Question #64184

1 Answer
Jul 17, 2015

You'd need 62 mL of concentrate for the second solution.

Explanation:

So, you know that 5 L of concentrate are used to make a 166-L solution.

Assuming that you're dealing with a volume by volume percent concentration, you know that

#"%v/v" = V_"solute"/V_"solution" * 100#

The volume by volume percent concentration of a solution is defined as the volume of solute divided by the total volume of the solution and multiplied by 100.

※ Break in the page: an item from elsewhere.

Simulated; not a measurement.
{"material": "amorphous GaScO₃ on InAs", "family": "amorphous insulators on silicon, germanium and other cubic channels", "design": {"channel": "InAs", "host": "Sc", "guest": "Ga", "share": 0.5, "nitrogen": 0}, "what": "one periodic stack of amorphous GaScO₃ and InAs(001), with two interfaces", "formula": "Ga34In48Sc34As40O114", "method": "A stack is periodic, with two abrupt interfaces on InAs(001), and has no native oxide, interlayer, hydrogen or fixed charge. Both of the channel's faces end in In. The insulator has just enough extra anions to take the electrons of the faces' cut bonds. The insulator was melted and quenched between the faces by the learned potential PET-MAD, with every mass set to 25 u, under restraints that keep the channel whole, its back bonds free of anions, the anions apart and the film unpolarised. Then r²SCAN relaxed it for up to about eight steps at one k-point, with the channel's inner planes held, and lined up the two sides by the potentials at their atoms. The insulator's edges are medians over 6 cells of the glass alone, which PET-MAD quenched and r²SCAN relaxed. They are from PBE0 with 1/ε∞ of exact exchange, in one snapshot of PET-MAD's zero-point and 300 K vibrations. The channel's edges are HSE06's at r²SCAN's lattice, with the valence edge raised as spin–orbit coupling raises r²SCAN's. The code is our DFT code, but for the channel's lattice and spin–orbit shift and the glass's ε∞, which are VASP's.", "check_against_measurements": {"summary": "This method failed its check, against internal photoemission from one group on 12 channels and photoemission from seven groups on silicon. Between channels, a change in the insulator's conduction edge over the channel's valence edge was 0.68 eV off (root mean square), where 0.5 was allowed and predicting no change gives 0.70. A change of insulator was 0.69 eV off for electrons, against 0.64, and 0.87 for holes, against 0.92. Without silica, both were about twice as far off as predicting no change. Against internal photoemission, the conduction edges of insulators other than silica lay 0.5 eV too low on silicon, on average, and 0.5 eV too high on germanium. Barriers for holes were 0.7 eV too high on average, and Al₂O₃'s and HfO₂'s on silicon 0.9 to 2.3 eV too high. Nine of the alloy channels weren't compared, SiGe among them. The channel's gap, which the barrier for electrons subtracts, is unchecked, as are the density, the permittivity and the bonds.", "properties": {}}, "caveats": ["The potential feels no long-range field, and it sets where the ions near the interface end up, and so the interface's dipole. Melting eight pairs again in r²SCAN moved their mean barriers by up to 0.7 eV, and the standard errors leave that out.", "A stack has a gap if r²SCAN gives it over 0.3 eV at its one k-point. The others are averaged in, and the mean is unsound if they are the majority.", "By our own rule, a cell is partly crystallised if its cations' strongest Bragg peak is over half a perfect crystal's. Glassy ones have 0.15 to 0.4 of it, and some lie between.", "The hybrid's gaps of these glasses can miss those of real films by about 2 eV either way. Silica's is 9.9 eV against a measured 8.9 (Afanas'ev and Stesmans, 2000)."], "this_stack": {"electron_barrier_ev": 2.322, "hole_barrier_ev": 2.871, "r2scan_gap_at_one_k_point_ev": 1.228}, "mean_of_all_stacks": {"electron_barrier_ev": 2.528, "hole_barrier_ev": 2.666, "percent_with_a_gap": 100.0}, "partly_crystallised": false, "strongest_bragg_peak_of_the_cations": 0.252, "mean_atom_of_the_channel_faces": {"bonds_to_insulator_anions": 2.375, "bonds_to_insulator_cations": 0.562, "bonds_along_the_face": 0.0, "share_with_under_four_bonds": 0.0}, "largest_force_left_ev_angstrom": 0.119, "quench_ps": 13.8, "structure_from_learned_potential": {"lattice_angstrom": [[12.219, 0.0, 0.0], [0.0, 12.219, 0.0], [0.0, 0.0, 32.92]], "sites_fractional": [["In", 0.0433, 0.0191, 0.4764], ["In", 0.2472, 0.2573, 0.4588], ["In", 0.0195, 0.5183, 0.4653], ["In", 0.248, 0.7271, 0.4596], ["In", 0.5028, 0.0171, 0.4722], ["In", 0.7294, 0.23, 0.4572], ["In", 0.4831, 0.4708, 0.4544], ["In", 0.8027, 0.7982, 0.4714], ["As", 0.1172, 0.3785, 0.4148], ["As", 0.3805, 0.1267, 0.4185], ["As", 0.1306, 0.8778, 0.4208], ["As", 0.3815, 0.6235, 0.4125], ["As", 0.6259, 0.3661, 0.4113], ["As", 0.8906, 0.1186, 0.423], ["As", 0.6324, 0.8817, 0.4265], ["As", 0.8801, 0.6368, 0.4223], ["In", 0.9954, 0.2464, 0.3711], ["In", 0.253, 0.9996, 0.3721], ["In", 0.0042, 0.755, 0.372], ["In",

In your case, the solution will have a v/v percent concentration of

#"%v/v" = (5cancel("L"))/(166cancel("L")) * 100 = "3.01%"#

Now, for your second solution, the total volume of the solution will be

#V_"solution" = V_"solute" + V_"water"#

This means that, in order to get a 3.01% v/v solution that uses 2 L of water, you need to add

#"%v/v" = V_"solute"/V_"solution" * 100#

#"3.01%" = V_"solute"/(V_"solute" + "2 L") * 100#

#3.01 * V_"solute" + 6.02 = 100 * V_"solute"#

#V_"solute" = 6.02/96.99 = "0.0621 L" = "62 mL"#

So, to prepare a 3.01% v/v solution with 2 L of water, you need to use 62 mL of concentrate.

ALTERNATIVE METHOD

Alternatively, you can use something called the dilution factor, which is defined as

#"DF" = V_f/V_i#, where

#V_i# - the volume of the aliquot;
#V_f# - the volume of the solution.

The first solution will have a dilution factor of

#"DF" = (166cancel("L"))/(5cancel("L")) = "33.2"#

For the second solution, you know that the volume of the solution is

#V_f = V_"solute" + V_"water" = V_"solute" + "2 L"#

The dilution factor must be the same, so you have

#"DF" = (V_"solute" + "2 L")/V_"solute" = 33.2#

#V_"solute" = "2 L"/32.2 = "0.0621 L" = "62 mL"#